EXERCISE BRIEF ▸
Of all the lines below, return only those starting with the line holding "We ran GW (G₀W₀@PBE) on CsMgF3" and going on through the line holding "We ran RPBE", exactly as written.

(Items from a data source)
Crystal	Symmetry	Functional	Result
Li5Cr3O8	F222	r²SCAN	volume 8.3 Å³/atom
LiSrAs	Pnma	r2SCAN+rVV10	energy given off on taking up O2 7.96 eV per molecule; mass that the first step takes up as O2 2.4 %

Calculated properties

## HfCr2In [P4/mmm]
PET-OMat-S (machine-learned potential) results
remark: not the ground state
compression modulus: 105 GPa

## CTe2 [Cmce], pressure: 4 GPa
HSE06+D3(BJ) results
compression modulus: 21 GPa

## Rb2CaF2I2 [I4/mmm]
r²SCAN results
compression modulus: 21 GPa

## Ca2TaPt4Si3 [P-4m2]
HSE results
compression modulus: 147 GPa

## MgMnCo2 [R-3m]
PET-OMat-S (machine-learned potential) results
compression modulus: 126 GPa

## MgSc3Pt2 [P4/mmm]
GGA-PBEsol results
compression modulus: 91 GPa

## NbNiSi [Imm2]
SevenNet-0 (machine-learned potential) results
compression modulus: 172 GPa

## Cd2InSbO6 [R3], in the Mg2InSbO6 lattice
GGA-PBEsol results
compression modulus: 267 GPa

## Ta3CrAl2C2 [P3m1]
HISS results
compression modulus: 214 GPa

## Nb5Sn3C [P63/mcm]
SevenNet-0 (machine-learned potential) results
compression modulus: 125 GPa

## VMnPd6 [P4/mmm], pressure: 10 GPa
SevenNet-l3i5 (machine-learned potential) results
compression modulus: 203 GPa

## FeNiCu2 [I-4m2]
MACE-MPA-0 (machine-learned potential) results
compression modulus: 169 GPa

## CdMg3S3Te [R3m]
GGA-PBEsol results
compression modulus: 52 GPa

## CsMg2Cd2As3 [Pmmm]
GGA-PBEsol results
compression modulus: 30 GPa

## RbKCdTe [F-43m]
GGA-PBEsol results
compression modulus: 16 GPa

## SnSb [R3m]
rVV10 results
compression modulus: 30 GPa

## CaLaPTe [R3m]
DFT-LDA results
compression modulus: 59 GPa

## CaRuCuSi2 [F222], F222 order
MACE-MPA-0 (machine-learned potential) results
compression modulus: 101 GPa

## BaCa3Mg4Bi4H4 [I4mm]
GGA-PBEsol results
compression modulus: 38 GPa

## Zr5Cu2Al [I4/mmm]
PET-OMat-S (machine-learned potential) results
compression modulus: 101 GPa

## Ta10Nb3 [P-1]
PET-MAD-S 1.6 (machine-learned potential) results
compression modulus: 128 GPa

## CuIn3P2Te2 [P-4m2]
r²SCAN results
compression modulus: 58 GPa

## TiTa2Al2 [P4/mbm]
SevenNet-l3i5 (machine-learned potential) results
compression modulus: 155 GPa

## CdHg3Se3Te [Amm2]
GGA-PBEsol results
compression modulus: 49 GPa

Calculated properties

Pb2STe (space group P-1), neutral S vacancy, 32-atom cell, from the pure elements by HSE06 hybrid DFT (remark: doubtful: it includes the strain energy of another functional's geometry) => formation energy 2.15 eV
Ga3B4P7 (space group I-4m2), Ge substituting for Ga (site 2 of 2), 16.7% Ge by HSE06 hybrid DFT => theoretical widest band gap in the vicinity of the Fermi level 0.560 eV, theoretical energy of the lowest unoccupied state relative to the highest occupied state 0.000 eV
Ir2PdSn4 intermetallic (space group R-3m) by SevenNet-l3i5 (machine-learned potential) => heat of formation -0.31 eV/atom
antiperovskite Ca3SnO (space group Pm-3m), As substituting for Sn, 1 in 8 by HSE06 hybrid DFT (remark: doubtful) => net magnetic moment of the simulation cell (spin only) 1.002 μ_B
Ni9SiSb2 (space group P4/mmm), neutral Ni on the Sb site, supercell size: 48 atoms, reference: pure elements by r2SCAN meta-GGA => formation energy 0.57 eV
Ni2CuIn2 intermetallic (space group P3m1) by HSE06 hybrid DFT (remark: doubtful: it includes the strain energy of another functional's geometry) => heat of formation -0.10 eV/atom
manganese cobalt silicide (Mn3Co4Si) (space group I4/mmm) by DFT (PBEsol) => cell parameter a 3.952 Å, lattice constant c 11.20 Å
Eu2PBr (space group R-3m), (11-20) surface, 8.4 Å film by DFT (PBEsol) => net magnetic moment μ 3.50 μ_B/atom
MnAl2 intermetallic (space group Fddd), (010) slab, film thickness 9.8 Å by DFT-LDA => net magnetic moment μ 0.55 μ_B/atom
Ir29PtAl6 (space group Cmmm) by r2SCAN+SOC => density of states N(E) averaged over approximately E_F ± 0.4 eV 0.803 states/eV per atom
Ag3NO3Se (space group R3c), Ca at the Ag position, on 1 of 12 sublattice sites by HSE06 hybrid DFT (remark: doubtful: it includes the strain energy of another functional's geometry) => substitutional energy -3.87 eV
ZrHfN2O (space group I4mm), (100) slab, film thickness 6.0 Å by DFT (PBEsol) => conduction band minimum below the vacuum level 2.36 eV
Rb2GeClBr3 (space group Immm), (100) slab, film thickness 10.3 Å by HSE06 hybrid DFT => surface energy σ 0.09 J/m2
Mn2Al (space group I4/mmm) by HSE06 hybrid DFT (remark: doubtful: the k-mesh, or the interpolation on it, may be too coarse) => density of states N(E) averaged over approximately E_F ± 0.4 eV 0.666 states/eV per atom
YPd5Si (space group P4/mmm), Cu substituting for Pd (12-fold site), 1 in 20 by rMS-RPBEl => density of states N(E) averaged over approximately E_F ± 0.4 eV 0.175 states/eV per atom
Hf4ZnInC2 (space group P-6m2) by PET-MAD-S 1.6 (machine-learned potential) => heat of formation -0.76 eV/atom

* * *

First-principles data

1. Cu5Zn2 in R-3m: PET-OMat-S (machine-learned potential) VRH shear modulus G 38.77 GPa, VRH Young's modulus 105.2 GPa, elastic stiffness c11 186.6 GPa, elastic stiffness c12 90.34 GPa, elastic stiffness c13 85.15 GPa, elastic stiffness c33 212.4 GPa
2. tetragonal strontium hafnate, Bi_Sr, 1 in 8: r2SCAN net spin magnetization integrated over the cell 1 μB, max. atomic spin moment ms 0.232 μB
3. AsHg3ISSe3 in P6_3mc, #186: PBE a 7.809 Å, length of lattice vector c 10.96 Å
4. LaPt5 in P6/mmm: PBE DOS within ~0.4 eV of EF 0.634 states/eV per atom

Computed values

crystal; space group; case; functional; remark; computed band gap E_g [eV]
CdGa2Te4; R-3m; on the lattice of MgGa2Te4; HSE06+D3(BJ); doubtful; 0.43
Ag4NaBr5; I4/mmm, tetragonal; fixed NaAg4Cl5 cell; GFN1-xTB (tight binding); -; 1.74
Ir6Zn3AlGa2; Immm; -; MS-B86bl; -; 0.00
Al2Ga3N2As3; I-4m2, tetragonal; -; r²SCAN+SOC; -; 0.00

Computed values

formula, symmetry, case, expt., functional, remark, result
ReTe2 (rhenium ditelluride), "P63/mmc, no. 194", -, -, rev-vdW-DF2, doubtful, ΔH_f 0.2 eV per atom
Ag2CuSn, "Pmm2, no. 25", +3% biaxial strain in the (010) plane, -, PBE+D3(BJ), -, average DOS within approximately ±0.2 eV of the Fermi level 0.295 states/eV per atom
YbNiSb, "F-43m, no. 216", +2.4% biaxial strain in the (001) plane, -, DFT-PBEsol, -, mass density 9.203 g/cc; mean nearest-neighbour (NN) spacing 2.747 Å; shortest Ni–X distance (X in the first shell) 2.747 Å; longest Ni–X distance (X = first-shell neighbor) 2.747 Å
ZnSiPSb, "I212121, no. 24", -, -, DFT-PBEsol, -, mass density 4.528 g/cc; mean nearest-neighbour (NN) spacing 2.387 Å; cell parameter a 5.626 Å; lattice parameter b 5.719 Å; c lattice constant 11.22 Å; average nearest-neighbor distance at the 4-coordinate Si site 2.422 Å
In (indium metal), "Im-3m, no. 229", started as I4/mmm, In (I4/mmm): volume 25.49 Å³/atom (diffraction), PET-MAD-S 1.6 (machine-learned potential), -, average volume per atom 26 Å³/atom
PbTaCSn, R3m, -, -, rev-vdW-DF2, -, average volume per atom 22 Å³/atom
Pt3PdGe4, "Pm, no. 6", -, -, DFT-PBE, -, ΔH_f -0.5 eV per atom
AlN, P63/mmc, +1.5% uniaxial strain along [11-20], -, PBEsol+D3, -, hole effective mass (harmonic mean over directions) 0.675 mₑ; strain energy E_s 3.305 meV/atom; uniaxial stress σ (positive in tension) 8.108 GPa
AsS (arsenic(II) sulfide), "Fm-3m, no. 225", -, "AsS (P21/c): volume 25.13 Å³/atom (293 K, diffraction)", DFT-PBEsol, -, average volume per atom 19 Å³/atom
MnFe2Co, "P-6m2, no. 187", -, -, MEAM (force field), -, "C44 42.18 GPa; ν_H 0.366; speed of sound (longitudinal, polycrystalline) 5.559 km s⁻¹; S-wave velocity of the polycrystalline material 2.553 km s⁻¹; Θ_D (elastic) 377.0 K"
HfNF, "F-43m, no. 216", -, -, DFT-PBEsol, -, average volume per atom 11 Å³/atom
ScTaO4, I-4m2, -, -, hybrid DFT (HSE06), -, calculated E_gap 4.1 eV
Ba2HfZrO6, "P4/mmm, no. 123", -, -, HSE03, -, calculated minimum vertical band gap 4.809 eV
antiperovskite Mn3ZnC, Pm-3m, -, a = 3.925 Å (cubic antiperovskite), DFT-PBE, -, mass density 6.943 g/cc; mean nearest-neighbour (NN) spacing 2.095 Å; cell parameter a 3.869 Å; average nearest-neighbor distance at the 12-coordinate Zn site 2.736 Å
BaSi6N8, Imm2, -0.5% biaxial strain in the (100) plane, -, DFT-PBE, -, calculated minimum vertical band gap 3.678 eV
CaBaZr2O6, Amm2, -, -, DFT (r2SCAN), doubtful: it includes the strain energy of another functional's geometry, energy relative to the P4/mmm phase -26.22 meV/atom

==

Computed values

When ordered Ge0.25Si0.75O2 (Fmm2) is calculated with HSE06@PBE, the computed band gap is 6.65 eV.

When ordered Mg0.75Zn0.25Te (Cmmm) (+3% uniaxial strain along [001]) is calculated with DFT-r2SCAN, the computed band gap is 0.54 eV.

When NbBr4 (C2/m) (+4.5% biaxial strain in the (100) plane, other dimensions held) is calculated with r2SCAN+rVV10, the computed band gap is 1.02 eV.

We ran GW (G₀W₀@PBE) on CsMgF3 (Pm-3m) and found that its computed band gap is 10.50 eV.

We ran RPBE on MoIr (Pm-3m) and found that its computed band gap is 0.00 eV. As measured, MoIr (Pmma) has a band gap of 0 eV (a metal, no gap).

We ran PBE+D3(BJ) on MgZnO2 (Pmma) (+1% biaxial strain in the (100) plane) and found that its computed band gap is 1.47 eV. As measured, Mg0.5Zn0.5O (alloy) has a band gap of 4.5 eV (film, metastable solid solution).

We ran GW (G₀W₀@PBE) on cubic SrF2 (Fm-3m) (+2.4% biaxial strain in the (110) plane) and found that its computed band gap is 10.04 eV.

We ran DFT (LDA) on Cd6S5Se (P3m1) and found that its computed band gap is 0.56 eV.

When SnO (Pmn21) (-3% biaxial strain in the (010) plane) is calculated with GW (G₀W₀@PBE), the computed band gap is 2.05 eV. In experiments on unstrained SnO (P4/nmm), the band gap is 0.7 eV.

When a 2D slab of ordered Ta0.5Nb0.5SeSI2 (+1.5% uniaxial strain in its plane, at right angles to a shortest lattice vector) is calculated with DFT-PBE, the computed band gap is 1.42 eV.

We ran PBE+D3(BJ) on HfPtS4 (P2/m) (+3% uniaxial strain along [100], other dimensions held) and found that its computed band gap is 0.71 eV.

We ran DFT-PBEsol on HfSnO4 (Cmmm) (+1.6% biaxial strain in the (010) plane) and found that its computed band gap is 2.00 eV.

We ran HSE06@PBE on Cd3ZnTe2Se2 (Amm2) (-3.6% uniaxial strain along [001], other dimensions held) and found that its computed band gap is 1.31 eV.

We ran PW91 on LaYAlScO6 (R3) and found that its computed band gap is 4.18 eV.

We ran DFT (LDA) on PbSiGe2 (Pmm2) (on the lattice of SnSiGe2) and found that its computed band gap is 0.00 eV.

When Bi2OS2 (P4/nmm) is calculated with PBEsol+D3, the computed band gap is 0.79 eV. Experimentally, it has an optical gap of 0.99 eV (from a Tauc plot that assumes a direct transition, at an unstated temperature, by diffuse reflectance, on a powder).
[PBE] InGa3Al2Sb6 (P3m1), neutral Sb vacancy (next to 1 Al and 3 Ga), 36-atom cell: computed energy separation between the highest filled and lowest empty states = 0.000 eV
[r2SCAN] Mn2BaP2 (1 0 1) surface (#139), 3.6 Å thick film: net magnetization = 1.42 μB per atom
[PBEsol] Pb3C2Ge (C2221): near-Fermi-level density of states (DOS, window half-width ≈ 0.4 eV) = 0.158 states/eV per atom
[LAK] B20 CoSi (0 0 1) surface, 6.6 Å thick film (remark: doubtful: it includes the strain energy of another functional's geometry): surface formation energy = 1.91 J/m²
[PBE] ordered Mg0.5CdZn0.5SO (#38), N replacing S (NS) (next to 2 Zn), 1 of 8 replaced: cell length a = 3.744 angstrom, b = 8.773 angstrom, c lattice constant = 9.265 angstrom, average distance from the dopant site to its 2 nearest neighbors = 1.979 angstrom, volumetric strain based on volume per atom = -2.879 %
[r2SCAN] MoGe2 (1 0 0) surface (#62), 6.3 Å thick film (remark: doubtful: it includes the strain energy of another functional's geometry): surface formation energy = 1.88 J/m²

RESULT FOR THIS EXERCISE ▸
We ran GW (G₀W₀@PBE) on CsMgF3 (Pm-3m) and found that its computed band gap is 10.50 eV.

We ran RPBE on MoIr (Pm-3m) and found that its computed band gap is 0.00 eV. As measured, MoIr (Pmma) has a band gap of 0 eV (a metal, no gap).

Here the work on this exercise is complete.